As the process terminates, we find the greatest common divisor of $324$ and $148$ is $4$, and we took $12$ steps to find it. This methodology will always work, but it is not very efficient.

The Euclidean Algorithm is an improved version of the above process, it reduces the number of steps needed to find the greatest common divisor, with the price of doing division instead of subtraction. The following table shows the process of the Euclidean Algorithm:

Step	$a$	$b$	$a=bq+r$	$r$
1	324	148	324 = 148 * 2 + 28	28
2	148	28	148 = 28 * 5 + 8	8
3	28	8	28 = 8 * 3 + 4	4
4	8	4	8 = 4 * 2 + 0	0

With the Euclidean Algorithm, we only need $4$ steps to find the greatest common divisor of $324$ and $148$. The process is replacing the dividend with the divisor, and the divisor with the remainder, and repeat the process until the remainder becomes $0$. The greatest common divisor is the last non-zero remainder.

Euclidean Algorithm

The Euclidean Algorithm can be formally stated as follows:

Theorem

Let $a$ and $b$ be two integers, with $a\ge b$ and both positive. Then the greatest common divisor of $a$ and $b$ can be found by the following process:

$$\begin{array}{rl}a& =b{q}_1+r_1,0\le r_1<b,\\ b& =r_1{q}_2+r_2,0\le r_2<r_1,\\ r_1& =r_2{q}_3+r_3,0\le r_3<r_2,\\ & ⋮\\ r_{n-2}& =r_{n-1}{q}_n+r_n,0\le r_n<r_{n-1},\\ r_{n-1}& =r_n{q}_{n+1}+0.\end{array}$$

The greatest common divisor of $a$ and $b$ is $r_n$.

Proof of Correctness

The idea this time is to show the greatest common divisor of the pairs of numbers remain the same throughout the process. The process in the Euclidean Algorithm is recursive, so it is sufficient to show the invariance of the greatest common divisor for one step. We state it as a lemma:

Lemma

Let $a,b$ be positive integers, and let $q,r$ such that $a=bq+r$, and $0\le r<b$. Then the greatest common divisor of $a$ and $b$ is the same as the greatest common divisor of $b$ and $r$.

Proof of Lemma

We will show the pair $a,b$ and $b,r$ share the same exact set of divisors. We will show two directions:

1. If $c\mid a$ and $c\mid b$, then $c\mid r$.
2. If $c\mid b$ and $c\mid r$, then $c\mid a$.

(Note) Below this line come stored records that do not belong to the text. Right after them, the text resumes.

Simulation summary

According to HSE06 on r2SCAN geometries, an In atom (bonded to 5 O; 3.92 Å from the defect) at interstitial H (charge +1; as a hydroxyl; nearest metals Zn at 2.2 Å, In at 2.5 Å, In at 2.6 Å, Ga at 2.6 Å and In at 2.7 Å) in am-InGaZnO4 (remark: such values missed their lab check, which had only other elements; a learned potential made the glass) has a quadrupole coupling C_Q of ¹¹⁵In of 250 MHz.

{"compound": "Al₂PSb", "space_group": "R3m, No. 160", "system": "at 1 GPa", "method": "GGA-PBEsol", "calculated minimum direct band gap [eV]": 0.369}
{"compound": "titanium carbide (TiC)", "space_group": "F4̄3m, No. 216", "system": "at the lattice parameters of SnC", "method": "LDA", "calculated minimum direct band gap [eV]": 0.547}
{"compound": "Cd₃Mg₄O₇", "space_group": "Imm2, No. 44", "system": "uniaxial strain ∥ [010]: +1%", "method": "HSE03", "calculated minimum direct band gap [eV]": 2.422}
{"compound": "Sn3GeSi2N8", "space_group": "Pm", "system": "+0.75% uniaxial strain along [010]", "method": "optB88-vdW", "calculated minimum direct band gap [eV]": 1.109}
Simulation summary

At the PBE+D3 level, a sheet of γ-In2S3 (2-layer) shows an ionization potential of 6.78 eV.
According to HSE06@PBE, KF(110) (Fm-3m, cubic) (5.6 Å thick film) has an ionization potential of 7.26 eV. Measurements on KF (Fm-3m) find an ionisation energy of 10.44 eV (photoelectric threshold).
At the LDA level, a sheet of Sb2Te3 (R-3m, rhombohedral) (2-layer) shows an ionization potential of 4.08 eV.
According to LDA, the (100) surface of CaMnO3 (Pnma) (7.9 Å film) (remark: not the ground state) has an ionization potential of 5.48 eV.
At the PBE level, ordered ZnS0.4Se0.6(100) (I-4m2, tetragonal) (8.0 Å thick film) shows an ionization potential of 5.79 eV.
According to PBEsol+D3, a sheet of Ga2TeS (R3m) (4 layers) (remark: doubtful) has an ionization potential of 5.56 eV.
At the PBE0@PBE level, the (11-20) surface of Ca2PI (R-3m) (17.2 Å film) shows an ionization potential of 4.67 eV.
At the r²SCAN0 level, YAlInN3(11-20) (P3m1, trigonal) (9.7 Å thick film) shows an ionization potential of 4.70 eV.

The first direction is easy, if $c\mid a$ and $c\mid b$, then $c\mid a-bq=r$ by this property.

For the second direction is less obvious, if $c\mid b$ and $c\mid r$, then we can write $b=c{t}_1$ and $r=c{t}_2$. Then we have:

$$\begin{array}{rl}a& =bq+r\\ & =c{t}_{1}q+c{t}_2\\ & =c(t_{1}q+t_2).\end{array}$$

This implies $c\mid a$.

Therefore, the greatest common divisor of $a$ and $b$ is the same as the greatest common divisor of $b$ and $r$. $■$

Warning

Make sure you know how to prove this property.

Warning

GCD is not in general stable under linear combinations, find examples such that:

$$\gcd (a,b)\ne \gcd (ma+nb,b).$$

Can you figure out a condition on $m,n$ such that the equality holds?

Proof of Theorem

$$\begin{array}{rl}(a,b)& =(b,r_1)\\ & =(r_1,r_2)\\ & =\cdots \\ & =(r_{n-1},r_n)\\ & =(r_n,0)\\ & =r_n.\end{array}$$

This completes the proof of the Euclidean Algorithm. $■$

Backtracking to Find the Linear Combination

As we mentioned in the lecture, the Euclidean Algorithm not only returns the greatest common divisor, but also the linear combination of the two numbers. We can backtracking the table to find the linear combination:

$$\begin{array}{rl}4& =4-0\\ & =8-4\\ & =8-(28-3\cdot 8)\\ & =-28+4\cdot 8\\ & =-28+4\cdot (148-5\cdot 28)\\ & =4\cdot 148-21\cdot 28\\ & =4\cdot 148-21\cdot (324-2\cdot 148)\\ & =-21\cdot 324+46\cdot 148\end{array}$$

You could also backtraking the first table to find the linear combination.